Position paper - Standards for voice browsing

Source: PipeBeach AB, www.pipebeach.com
Date: 1998-10-09

PipeBeach is developing a voice browser for enterprise servers. It provides interactive access to web pages over conventional and cellular telephone lines. The product supports both DTMF and speech input from the user, as well as speech synthesis and digital audio output.

We believe that the major obstacle to wide-scale commercial deployment of voice browsers for the web is not the technology, but the ease (or difficulty!) with which web page designers can add speech support to their site.

From this perspective, it would be desirable for the voice browser to render interactive speech dialogs from standard HTML web pages. Our experience has shown that it is indeed possible.
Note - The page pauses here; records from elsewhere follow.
{"compound": "SrMgC4", "space_group": "C2/m", "method": "PET-OMat-S (machine-learned potential)", "remark": "doubtful: the cell and its end members may not have kept one structure", "energy of mixing from MgC2 and SrC2 in the C2/m structure [meV/atom]": -3.238}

## cubic RuAg₂ (space group Fm-3m)
DFT (PBEsol) results
net magnetic moment μ: 0.62 μB/atom

## tetragonal ZnPb₃ (space group I4/mmm)
MACE-MPA-0 (machine-learned potential) results
energy per atom referenced to the Fm-3m structure: -15.68 meV/atom

## rhombohedral WHfCAl (space group R3m)
r2SCAN meta-GGA results
computed band gap: 0.00 eV

## tetragonal Sr₂ZrTiO₆ (space group I4/m), +1.5% biaxial strain in the (110) plane
DFT (PBEsol) results
remark: doubtful: the result may have an error that comes from the set-up or the analysis
electron effective mass: 0.79 m_0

Simulation summary

Formula, Space group, System, Theory, Result
PbTl4Te3, No. 140, "antimony substitutional on tellurium (8-fold site), site fraction 1/12", DFT-PBEsol, calculated E_LUMO − E_HOMO 0.000 eV
Ga4NiPd2Ca, No. 166, "cobalt substitutional on palladium, site fraction 1/8", vdW-DF2, electronic density of states near the Fermi level (within about 0.4 eV) 0.417 states/eV per atom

However, since HTML has primarily been developed for visual rendering (and it is conventionally used in this way), there will be elements which are not amenable to speech rendering (e.g. image maps), as well as web design practice which make speech rendering more awkward than visual rendering (e.g. the use of frames). Furthermore, there are many aspects of speech rendering which the designer will not have control over since there are no corresponding HTML tags; for example, using a specific (type of) recognizer or synthesizer, associating specific recognition grammar with input elements, control over the synthesizer volume, speed, pitch, etc and as well as interaction handlers for timeouts, errors, and so on.

One way of dealing with these problems is to deploy a specific markup language for speech rendering. This has been the strategy behind many initiatives emerging from telco companies; for example, WML (Wireless Markup Language) for small devices from the WAP consortium, and, it seems, VoxML for voice browsers.
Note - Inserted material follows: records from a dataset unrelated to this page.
{"compound": "alpha-germanium selenide", "space_group": "Pnma", "measured": "smallest direct gap = 1.21 eV (orthorhombic layered, 300 K, photoreflectance)", "method": "rev-vdW-DF2", "theoretical minimum direct energy gap [eV]": 0.879}
{"compound": "1T-HfSe2", "space_group": "P-3m1", "system": "-0.5% biaxial strain in the (0001) plane", "method": "PBE+D3(BJ)", "average volume per atom [A^3/atom]": 24}
{"compound": "PtNi4Zn5", "space_group": "C2/m", "system": "-3% uniaxial strain along [100]", "method": "DFT-PBE", "average volume per atom [A^3/atom]": 13}
{"compound": "Ti2ZnSn", "space_group": "Pmmm", "system": "at 1.5 GPa", "method": "DFT-PBEsol", "remark": "without LO-TO splitting", "maximum zone-center phonon frequency (no LO-TO splitting) [cm⁻¹]": 272}
{"compound": "TiSi2C2Sn", "space_group": "P3m1", "method": "SevenNet-l3i5 (machine-learned potential)", "ΔEf [eV per atom]": 0.3}
{"compound": "Ga5As4Sb", "space_group": "R3m", "system": "-3% (10-10) biaxial strain", "method": "vdW-DF-C09", "average volume per atom [A^3/atom]": 24}
{"compound": "W3Ru", "space_group": "P2/m", "system": "+3.6% shear strain between [010] and [100]", "method": "TPSS", "average DOS within approximately ±0.2 eV of the Fermi level [states/eV per atom]": 0.858, "average Fermi velocity [10⁵ m/s]": 4.453}
{"compound": "TaNbC", "space_group": "P3m1", "method": "SevenNet-l3i5 (machine-learned potential)", "average volume per atom [A^3/atom]": 14}
{"compound": "AlB3N4", "space_group": "Pm", "system": "+1% uniaxial deformation along [100]", "method": "DFT-PBEsol", "theoretical band gap [eV]": 2.7}
{"compound": "HfNbO4", "space_group": "R-3m", "method": "DFT-PBE", "lattice parameter a [Å]": 3.562, "c-axis lattice parameter [Å]": 17.61, "ρ [g/cm³]": 8.634, "average nearest-neighbour interatomic distance [Å]": 2.180, "shortest interatomic distance involving Nb [Å]": 2.176}
{"compound": "Pb3Si3P8", "space_group": "P-6", "method": "DFT (LDA)", "average DOS within approximately ±0.4 eV of the Fermi level [states/eV per atom]": 0.400}
{"compound": "wurtzite zinc oxide", "system": "+3% uniaxial deformation along [0001]", "method": "PET-OMAD-S (machine-learned potential)", "strain energy [meV per atom]": 4.700, "applied uniaxial stress (σ > 0 for tension) [GPa]": 4.438}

Creating a new XML based languages is certainly the way to go when it comes to expanding the capabilities of the web into industry specific areas. However adding voice capabilities is a fundamental improvement NOT related to any specific industry. Potentially all web pages and all browsers will have voice capabilities. PipeBeach's position is therefore that this standard should be administered by W3C as part of the "natural" evolvement of the current web standards possibly supported by new voice specific work groups.

With this approach it is less likely that web designers will have to develop different pages specialized for different types of browsers delaying voice browsing to go mainstream. As an example it is proposed that HTML is extended so as to provide optional browser-specific tags. Thus, a web page designer is able to optionally add elements which exploit the power of voice browsers. The CSS2 Aural Style sheet is a good move in this direction, but there should be a single open W3C standard which also addresses speech recognition, as well as interaction issues, for voice browsing.

In summary, our position is:

HTML as of today can be used with good results today to build intuitive voice dialogs,
Voice browsers should be able to make a 'best guess' at rendering any HTML page as a speech dialog,
Adding voice capabilities to the web should be regarded as a natural evolvement of the web and not a industry specific derivative
Adding voice capabilities to the net should be an open standard initiative administered by W3C,
PipeBeach is committed to support open standards so that voice browsing can become part of the mass market.